In the GCC, the landscape is more evenly balanced, with modern supermarkets and hypermarkets taking between 43 and 49 per cent of the grocery market in Bahrain, Kuwait and Oman, and a majority of the market in Qatar, Saudi Arabia and the UAE.
Such stores often act as anchor tenants alongside big department stores in the large mall developments that are becoming so prevalent in the Gulf. Department stores make up a tiny fraction of the overall retail market in the region, with a share of less than 1 per cent in Algeria and Jordan, and not much more than that in Morocco, Yemen and Egypt. But in most GCC countries as well as Iraq, Lebanon and Syria, department stores typically account for more than 2 per cent of retail sales, with the UAE leading the region with 4.2 per cent.
With all the investments being made, there are some questions to be asked about the scale and speed with which new major shopping malls are being launched. The rate of change means that what seems like a cutting-edge scheme now can quickly become a rather stale and old-fashioned site. That necessitates a different business model for developers than is seen in other parts of the world.
“You can’t approach it with a European financing model of assuming you’re going to build something that’s going to be adequate for 15 years, get refurbished after 20 years and then fall away after 30 years, at which point you demolish and rebuild again,” says Robert Blundell, a Dubai-based partner at UK law firm Holman Fenwick Willan, who specialises in the construction industry.
“We’re talking much shorter lifespans for retail projects.

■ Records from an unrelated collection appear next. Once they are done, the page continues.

Output of a DFT surrogate for materials that may not exist (not calculations)

Pnma SrZrO3(010) on P63/mmc MoTe2(0001) by ML-r²SCAN+rVV10 => shortest distance across 3.2 Å
hexagonal Tc(0001)/orthorhombic Ba3P4(010) stack by ML-r²SCAN+rVV10 => shortest distance across 2.4 Å
Fm-3m Al(111) on Im-3m Mo(100) by ML-r²SCAN+rVV10 => shortest distance across 2.6 Å
rhombohedral Bi2Se3(0001)/cubic AlAs(110) stack by ML-r²SCAN+rVV10 => shortest distance across 2.7 Å
Fm-3m KBr(100) on R-3m Cs2O(0001) by ML-r²SCAN+rVV10 => shortest distance across 3.8 Å
hexagonal WSe2(0001)/tetragonal CsN3(100) stack by ML-r²SCAN+rVV10 => shortest distance across 3.3 Å
orthorhombic TiSi(001)/monoclinic TiS3(001) stack by ML-r²SCAN+rVV10 => shortest distance across 2.3 Å
rhombohedral CsICl2(11-20)/orthorhombic LaYO3(001) stack by ML-r²SCAN+rVV10 => shortest distance across 2.5 Å
P-1 HfZrO4(001) [baddeleyite (001)] on I4/mmm SnF4(001) by ML-r²SCAN+rVV10 => shortest distance across 2.2 Å
cubic SrTiO3(100)/tetragonal Sr4P2O(001) stack by ML-r²SCAN+rVV10 => shortest distance across 2.4 Å
monoclinic ZrS3(001)/orthorhombic Ba2ZnBi2(011) stack by ML-r²SCAN+rVV10 => shortest distance across 2.9 Å
Fm-3m LuS(100) on P42/mnm SnO2(100), fit 2 by ML-r²SCAN+rVV10 => shortest distance across 2.0 Å
I4/m Zr5Te4(110) on I4/mcm Cr5B3(112) by ML-r²SCAN+rVV10 => shortest distance across 2.4 Å
trigonal La2O2S(0001)/Pu2C3-type Y2C3(110) stack by ML-r²SCAN+rVV10 => shortest distance across 2.2 Å
monoclinic Cu2SiSe3(010)/tetragonal CaO2(001) stack by ML-r²SCAN+rVV10 => shortest distance across 1.7 Å
hexagonal AuSn(10-10)/tetragonal AgInSe2(110) stack by ML-r²SCAN+rVV10 => shortest distance across 2.6 Å
tetragonal RbN3(101)/cubic LaP(100) stack by ML-r²SCAN+rVV10 => shortest distance across 2.7 Å
rhombohedral PdCoO2(01-12)/tetragonal CuAu(110) stack by ML-r²SCAN+rVV10 => shortest distance across 2.0 Å
orthorhombic Ag2O3(010)/orthorhombic BiTi8O7(010) stack by ML-r²SCAN+rVV10 => shortest distance across 1.8 Å
P-43m Cu3NbSe4(110) on Fd-3m Si(100), fit 2 by ML-r²SCAN+rVV10 => shortest distance across 2.3 Å
orthorhombic ZrSi(010)/cubic BP(110) stack by ML-r²SCAN+rVV10 => shortest distance across 2.1 Å
cubic FeCo(110)/cubic SrO(100) stack by ML-r²SCAN+rVV10 => shortest distance across 2.1 Å
Cu3Au-type VIr3(111)/tetragonal Ba3TiS5(001) stack by ML-r²SCAN+rVV10 => shortest distance across 2.3 Å
trigonal TiSe2(0001)/spinel ZnCr2O4(111) stack by ML-r²SCAN+rVV10 => shortest distance across 2.4 Å
rhombohedral CaCO3(10-14)/tetragonal SnO(001) stack by ML-r²SCAN+rVV10 => shortest distance across 3.2 Å
monoclinic Y2Si2O7(110)/monoclinic BaBiO3(111) stack by ML-r²SCAN+rVV10 => shortest distance across 2.1 Å
Cmcm ScGe(010) on I-42m Cu2CdSnS4(103) by ML-r²SCAN+rVV10 => shortest distance across 2.4 Å
F-43m BAs(110) on R-3c FeBO3(10-14) by ML-r²SCAN+rVV10 => shortest distance across 1.4 Å
monoclinic Ni3Sn4(001)/cubic GaAs(100) stack, fit 2 by ML-r²SCAN+rVV10 => shortest distance across 2.3 Å
B1 NaH(100)/tetragonal GeO2(110) stack by ML-r²SCAN+rVV10 => shortest distance across 2.2 Å
I4/mmm NbPd3(001) on P4/mmm FePt(001) by ML-r²SCAN+rVV10 => shortest distance across 2.6 Å
orthorhombic ScAlO3(100)/cubic GaAs(110) stack, fit 2 by ML-r²SCAN+rVV10 => shortest distance across 1.9 Å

MgBe₄Si₆TeSe₁₃ in P-1
functional: ML-r²SCAN+rVV10
electron band mass: 0.70 m_e

ordered Hf₄Sc₀.₅In₀.₅N₅ in I4/m
functional: ML-DFT-PBEsol
ρ(300 K): 23.3 micro-ohm cm

AlSe₂Sc in Pm
functional: ML-r²SCAN+rVV10
E_f: -1.39 eV atom⁻¹

Sc3InN2 in P63/mmc
functional: ML-r²SCAN+rVV10
modulus of elasticity in shear: 96 GPa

CeIrB2 (Pnma) | ML-r²SCAN | solar-weighted absorptance of an optically thick sample 47.7 %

{"formula": "Sm3LuH8Br4O8", "sg": "No. 136", "xc": "ML-HSE06", "electronic permittivity": 3.17}
{"formula": "La6Zn2Cu3NiO15", "sg": "No. 3", "xc": "ML-r2SCAN", "electronic permittivity": 5.59}
{"formula": "Ca4Zr2TiPbO12", "sg": "No. 99", "xc": "ML-r2SCAN", "electronic permittivity": 4.55}
{"formula": "CaZn4O5", "sg": "Cmc21", "xc": "ML-r2SCAN", "electronic permittivity": 4.01}
{"formula": "As2MgRhO6", "sg": "No. 14", "xc": "ML-HSE06", "electronic permittivity": 4.30}
{"formula": "RbP7", "sg": "No. 57", "xc": "ML-HSE06", "electronic permittivity": 5.85}
{"formula": "CaMg4O5", "sg": "R-3m", "xc": "ML-r2SCAN", "electronic permittivity by r2SCAN": 3.20}
{"formula": "SrNb8O14", "sg": "Pbam", "xc": "ML-HSE06", "electronic permittivity": 9.1}
{"formula": "Cs2MgSe2", "sg": "Cmc21", "xc": "ML-r2SCAN", "electronic permittivity by r2SCAN": 3.91}
{"formula": "TiTaVO6", "sg": "No. 12", "xc": "ML-HSE06, on the structure from r2SCAN", "electronic permittivity": 5.08}
{"formula": "Mn2Ag4Sn3S10", "sg": "No. 8", "xc": "ML-PBEsol+U, on the structure from r2SCAN+rVV10", "electronic permittivity": 8.1}
{"formula": "Th2AsON", "sg": "No. 119", "xc": "ML-r2SCAN", "electronic permittivity": 10.3}
{"formula": "Dy2Be2PdO7", "sg": "No. 113", "xc": "ML-r2SCAN", "electronic permittivity": 5.01}
{"formula": "zircon-type YbVO4", "xc": "ML-HSE06", "electronic permittivity": 3.89}
{"formula": "ScAlSiO5", "sg": "No. 33", "xc": "ML-HSE06", "electronic permittivity": 3.06}
{"formula": "NaH", "sg": "No. 194", "xc": "ML-r2SCAN", "electronic permittivity by r2SCAN": 2.71}
{"formula": "TmMnZrO5", "sg": "P-1", "xc": "ML-HSE06", "electronic permittivity": 4.50}
{"formula": "Ca2SnO4", "sg": "No. 139", "xc": "ML-r2SCAN", "electronic permittivity by r2SCAN": 3.65}
{"formula": "NiSnF6", "sg": "R-3", "xc": "ML-HSE06", "electronic permittivity": 2.25}
{"formula": "CrGeS3", "sg": "No. 148", "xc": "ML-r2SCAN+rVV10 and HSE06", "electronic permittivity": 7.39}
{"formula": "Cu3AsS3", "sg": "No. 161", "xc": "ML-HSE06", "electronic permittivity": 7.79}
{"formula": "Ca4Bi6O13", "sg": "No. 38", "xc": "ML-r2SCAN", "electronic permittivity": 4.96}
{"formula": "LaNbO3(WO3)", "sg": "No. 2", "xc": "ML-r2SCAN", "electronic permittivity": 5.68}
{"formula": "CdZn4Se4S", "sg": "Imm2", "xc": "ML-r2SCAN", "electronic permittivity by r2SCAN": 6.22}
{"formula": "BaSrAg2P2", "sg": "No. 164", "xc": "ML-r2SCAN and r2SCAN+rVV10", "electronic permittivity": 10.9}
{"formula": "Na2Li2Mn2P2S", "sg": "No. 107", "xc": "ML-r2SCANh", "electronic permittivity": 6.39}
{"formula": "Y7FePb8O28", "sg": "No. 15", "xc": "ML-r2SCAN", "electronic permittivity by r2SCAN": 5.31}
{"formula": "HgZnS2", "sg": "No. 26", "xc": "ML-r2SCAN and r2SCAN+rVV10", "electronic permittivity": 6.86}
{"formula": "CsCrP2S7", "sg": "No. 5", "xc": "ML-r2SCAN and r2SCAN+rVV10", "electronic permittivity": 4.69}
{"formula": "MgLaBSe4", "sg": "No. 19", "xc": "ML-r2SCAN", "electronic permittivity by r2SCAN": 6.60}
{"formula": "ScAsSe3", "sg": "Pnma", "xc": "ML-HSE06", "electronic permittivity": 9.1}
{"formula": "Mg2TeS", "sg": "No. 166", "xc": "ML-HSE06, on the structure from r2SCAN+rVV10", "electronic permittivity in HSE06": 6.39}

Output of a DFT surrogate for materials that may not exist:

When Ag2HgSnTeSe3 (P-1, #2) is calculated with ML-r2SCAN meta-GGA, the effective mass of a hole (m*_h) is 0.68 m_e.
When CsSr3CaYAs4 (Pmn21, #31) is calculated with ML-r2SCAN meta-GGA, the effective mass of a hole (m*_h) is 1.05 m_e.
We ran ML-r2SCAN+rVV10 on Ba9Sr3Ge4S16 (P1, #1) and found that its effective mass of a hole (m*_h) is 3.8 m_e.
When Ba3Ca4Zn2O9 (P2/m, #10) is calculated with ML-r2SCAN meta-GGA, the effective mass of a hole (m*_h) is 3.19 m_e.
When MnTi(PO4)2 (R3, #146) is calculated with ML-r2SCAN+U, the effective mass of a hole (m*_h) is 18.7 m_e.
We ran ML-r2SCAN meta-GGA on InAl2As3 (Pban) and found that its effective mass of a hole (m*_h) is 0.54 m_e.
When ZnCd2Si3Ag6Se12 (P-1, #2) is calculated with ML-HSE06 with spin-orbit coupling where it matters, averaged at 300 K, over all directions, the HSE06 mean hole effective mass m_h* is 1.22 m_e.
We ran ML-r2SCAN+U on FeHgW2O4F8 (R3m, #160) and found that its effective mass of a hole (m*_h) is 23.4 m_e.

In Dubai, we’re seeing buildings being demolished that are only 15 years old. Of course, you don’t necessarily need to make back your investment in that timescale if the land you’re sitting on is undergoing such an increase in value that it’s cheaper to knock down something and build something even bigger and fancier.”
Even so, it can be daunting just how quickly the market can change if you are a developer or property owner trying to make a return on your investment. In Jeddah, new, higher-quality developments have been forcing down prices in lower-grade community malls this year. According to JLL, rents fell by 8 per cent in the third quarter, compared with the same period in 2013, due to the likes of Flamingo Mall and Salam Mall opening during the year.